A Margit Anna Retrospective — Jewish Renaissance
Role-playing self-portraits were central to Anna’s early work and would remain so throughout her career. They were a means through which to transcend her marginalisation. Between 1940 and 1944, Ámos was pressed into forced labour service, also known as “annihilation through work”. With the Nazi occupation of Hungary in March 1944, Anna went into hiding, narrowly escaping deportation to Auschwitz, but her beloved Ámos never returned from the eternal night of the German Ohrdruf concentration camp.
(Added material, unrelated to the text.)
Simulation summary

- Ba8K4SbAs3O4 (space group Pm): HSE06 calculated VBM–CBM gap 1.67 eV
First-principles data

When Pd-site Au in PdPt3CaB (P6/mmm) (site fraction 1/6) is calculated with r²SCAN, the a-axis lattice constant is 5.456 angstrom, the c lattice constant is 7.571 angstrom, the ⟨d⟩ from the doped site to its 6 NNs is 2.793 angstrom and the ΔV/V (per-atom volumes) is 0.461 %. When TiAs (Cmcm) is calculated with r²SCAN, the a-axis lattice constant is 3.640 angstrom, the b-axis length is 6.313 angstrom, the c lattice constant is 12.05 angstrom, the mass per unit volume is 5.891 g/cm³, the mean nearest-neighbour distance is 2.561 angstrom and the mean separation ⟨d⟩ between titanium and its 6 closest neighbors is 2.588 angstrom. When Ru substituting for Si in chalcopyrite ZnSiP2 (I-42d) (10% Ru) is calculated with HSE06, the a-axis lattice constant is 5.398 angstrom, the c lattice constant is 10.49 angstrom, the ⟨d⟩ from the doped site to its 4 NNs is 2.250 angstrom and the ΔV/V (per-atom volumes) is 0.073 %. We ran r²SCAN on Se-site N (6-fold site) in Ti3Se4 (P63/m) (12.5% N doping) and found that its a-axis lattice constant is 9.774 angstrom, its c lattice constant is 3.384 angstrom, its ⟨d⟩ from the doped site to its 6 NNs is 2.318 angstrom and its ΔV/V (per-atom volumes) is -7.744 %. When Zn-site Ag in wurtzite-stannite SnZnCu2S4 (site fraction 1/4) is calculated with r²SCAN, the a-axis lattice constant is 7.628 angstrom, the b-axis length is 6.637 angstrom, the c lattice constant is 6.339 angstrom, the ⟨d⟩ from the doped site to its 4 NNs is 2.506 angstrom and the ΔV/V (per-atom volumes) is 1.159 %. When Sc3YSb4 (Cmmm) is calculated with r²SCAN, the a-axis lattice constant is 8.447 angstrom, the b-axis length is 11.95 angstrom, the c lattice constant is 4.227 angstrom, the mass per unit volume is 5.534 g/cm³, the mean nearest-neighbour distance is 2.958 angstrom and the mean separation ⟨d⟩ between antimony and its 6 closest neighbors is 2.988 angstrom. When Mo-site Fe (next to 6 Mo, 4 Nb and 4 Ti) in Mo3NbTi2 (C2) (site fraction 1/12) is calculated with r²SCAN, the a-axis lattice constant is 4.378 angstrom, the b-axis length is 13.75 angstrom, the c lattice constant is 3.178 angstrom, the ⟨d⟩ from the doped site to its 14 NNs is 2.910 angstrom and the ΔV/V (per-atom volumes) is -1.461 %. We ran r²SCAN on Rh-site Au (8-fold site) in Zn4NiRh3 (P4/mmm) (site fraction 1/12) and found that its a-axis lattice constant is 2.975 angstrom, its c lattice constant is 11.74 angstrom, its ⟨d⟩ from the doped site to its 8 NNs is 2.654 angstrom and its ΔV/V (per-atom volumes) is 0.842 %. When Zn8Ag3La3 (C2/m) is calculated with r²SCAN, the a-axis lattice constant is 14.40 angstrom, the b-axis length is 8.970 angstrom and the c lattice constant is 4.544 angstrom. When ZnCu5Sc6 (Cmmm) is calculated with r²SCAN, the a-axis lattice constant is 4.589 angstrom, the b-axis length is 13.78 angstrom and the c lattice constant is 6.529 angstrom. We ran r²SCAN on Pb substituting for Sr (12-fold site) in Ruddlesden–Popper Sr3Ti2O7 (I4/mmm) (1 in 12) and found that its a-axis lattice constant is 3.906 angstrom, its c lattice constant is 20.36 angstrom, its ⟨d⟩ from the doped site to its 12 NNs is 2.785 angstrom and its ΔV/V (per-atom volumes) is 0.269 %. We ran PBEsol on HfSrO3 (Cmcm) and found that its a-axis lattice constant is 8.093 angstrom, its b-axis length is 8.193 angstrom and its c lattice constant is 8.151 angstrom. We ran PBEsol on Sn7Ge3Si4 (P1) and found that its a-axis lattice constant is 4.242 angstrom, its b-axis length is 4.243 angstrom and its c lattice constant is 24.93 angstrom. We ran r²SCAN on vanadium-site Mg in AlV2C MAX phase (site fraction 1/16) and found that its a-axis lattice constant is 2.895 angstrom, its c lattice constant is 13.22 angstrom, its ⟨d⟩ from the doped site to its 3 NNs is 2.153 angstrom and its ΔV/V (per-atom volumes) is 1.518 %. When S-site Cl (site 8 of 10) in Ti2ZrHf2S10 (P3m1) (site fraction 1/30) is calculated with r2SCAN+rVV10, the a-axis lattice constant is 3.554 angstrom, the c lattice constant is 29.10 angstrom, the ⟨d⟩ from the doped site to its 3 NNs is 2.659 angstrom and the ΔV/V (per-atom volumes) is -0.200 %. When Tl-site Ga in Tl2CuAgCl6 (I4/mmm) (site fraction 1/8) is calculated with PBEsol, the a-axis lattice constant is 6.862 angstrom and the c lattice constant is 9.756 angstrom. We ran PBEsol on DyRh2Si2 (I4/mmm) and found that its a-axis lattice constant is 4.019 angstrom and its c lattice constant is 9.913 angstrom. In experiments on it, a = 4.022, c = 9.9 Å. When Sb-site Ge (site 5 of 7) in Al3In4Sb7 (Cm) (site fraction 1/21) is calculated with r²SCAN, the a-axis lattice constant is 19.66 angstrom, the b-axis length is 4.491 angstrom, the c lattice constant is 11.03 angstrom, the ⟨d⟩ from the doped site to its 4 NNs is 2.613 angstrom and the ΔV/V (per-atom volumes) is -0.971 %. We ran PBEsol on TaFeBa2O6 (P4/mmm) (remark: not the ground state) and found that its a-axis lattice constant is 3.977 angstrom and its c lattice constant is 8.279 angstrom. We ran r²SCAN on Hf substituting for Sc (site 3 of 3) in ScInN2 (P1) (1 in 6) and found that its a-axis lattice constant is 3.568 angstrom, its b-axis length is 5.537 angstrom, its c lattice constant is 9.406 angstrom, its ⟨d⟩ from the doped site to its 4 NNs is 2.060 angstrom and its ΔV/V (per-atom volumes) is 1.279 %. When In6Ir4Sr (I-42m) is calculated with r²SCAN, the a-axis lattice constant is 6.987 angstrom, the c lattice constant is 9.995 angstrom, the mass per unit volume is 10.52 g/cm³, the mean nearest-neighbour distance is 2.702 angstrom and the shortest nearest-neighbor distance is 2.609 angstrom. We ran r²SCAN on Rh-site Pd (next to 11 Nb and 3 Rh) in Rh3Nb13 (Amm2) (site fraction 1/6) and found that its a-axis lattice constant is 6.569 angstrom, its b-axis length is 9.197 angstrom, its c lattice constant is 9.113 angstrom, its ⟨d⟩ from the doped site to its 14 NNs is 3.012 angstrom and its ΔV/V (per-atom volumes) is 0.265 %. When AuCo4Sc (F-43m) is calculated with r²SCAN, the a-axis lattice constant is 6.837 angstrom. When vanadium-site Ta in VMoSe2Te2 (P3m1) (site fraction 1/4) is calculated with r2SCAN+rVV10, the a-axis lattice constant is 3.464 angstrom, the c lattice constant is 13.55 angstrom, the ⟨d⟩ from the doped site to its 6 NNs is 2.658 angstrom and the ΔV/V (per-atom volumes) is 1.350 %. When Sr-site Ca in ZnPt2MgSr (I-4m2) (site fraction 1/5) is calculated with r²SCAN, the a-axis lattice constant is 4.158 angstrom, the c lattice constant is 11.71 angstrom, the ⟨d⟩ from the doped site to its 16 NNs is 3.395 angstrom and the ΔV/V (per-atom volumes) is -1.102 %. We ran r²SCAN on NbPd8 (I4/mmm) and found that its a-axis lattice constant is 8.308 angstrom, its c lattice constant is 3.940 angstrom, its mass per unit volume is 11.53 g/cm³, its mean nearest-neighbour distance is 2.730 angstrom and its mean separation ⟨d⟩ between palladium and its 12 closest neighbors is 2.778 angstrom. We ran r²SCAN on Au8Cr (I4/mmm) and found that its a-axis lattice constant is 8.758 angstrom, its c lattice constant is 4.071 angstrom, its mass per unit volume is 17.32 g/cm³, its mean nearest-neighbour distance is 2.873 angstrom and its shortest nearest-neighbor distance is 2.861 angstrom. When AlIn2Sc3N6 (P-3m1) is calculated with r²SCAN, the a-axis lattice constant is 3.194 angstrom and the c lattice constant is 15.42 angstrom. We ran HSE06 on Ti-site Te in TiO2-II (Pbcn) (site fraction 1/8) and found that its a-axis lattice constant is 4.623 angstrom, its b-axis length is 5.531 angstrom, its c lattice constant is 4.964 angstrom, its ⟨d⟩ from the doped site to its 6 NNs is 2.110 angstrom and its ΔV/V (per-atom volumes) is 4.617 %. When Sb substituting for S (5-fold site) in CsPS3 (Immm) (1 in 18) is calculated with HSE06, the a-axis lattice constant is 7.348 angstrom, the b-axis length is 9.583 angstrom, the c lattice constant is 9.688 angstrom, the avg. dopant–NN distance is 2.433 angstrom and the ΔV/V (per-atom volumes) is 2.477 %. We ran HSE06 on Rh2O3(II) and found that its a-axis lattice constant is 7.222 angstrom, its b-axis length is 5.146 angstrom, its c lattice constant is 5.367 angstrom, its mass per unit volume is 8.452 g/cm³, its mean nearest-neighbour distance is 1.992 angstrom and its shortest nearest-neighbor distance is 1.976 angstrom. Experiment gives it a = 7.243, b = 5.169, c = 5.381 Å (diffraction, on the paper's own axes) and a density of 8.28 g/cm³ (high-pressure orthorhombic, directly measured density). When Mo5Al (C2/m) is calculated with r²SCAN, the a-axis lattice constant is 9.870 angstrom, the b-axis length is 3.148 angstrom, the c lattice constant is 6.312 angstrom, the mass per unit volume is 9.068 g/cm³, the mean nearest-neighbour distance is 2.686 angstrom and the angle β between the conventional lattice vectors a and c is 108.9 °.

In 1945, 80 percent of Budapest had been bombed and all seven bridges connecting Buda and Pest obliterated. In this dire setting, a group of survivor artists, among them Anna, banded together to form the European School, which was founded on the post-war promise of a unified, democratic Europe that would bring deliverance from persecution and censorship. Archetypal motifs featured strongly in Anna’s art of this period. Stylised, simplified, often genderless heads, with mask-like sombre expressions, darkly outlined in bold Expressionist hues. In 1947 came the hostile Communist takeover and, in 1948, the School was permanently shut down. Anna, along with all artists who refused to toe the Socialist Realism line were blacklisted and banned from participating in public artistic life for the next two decades.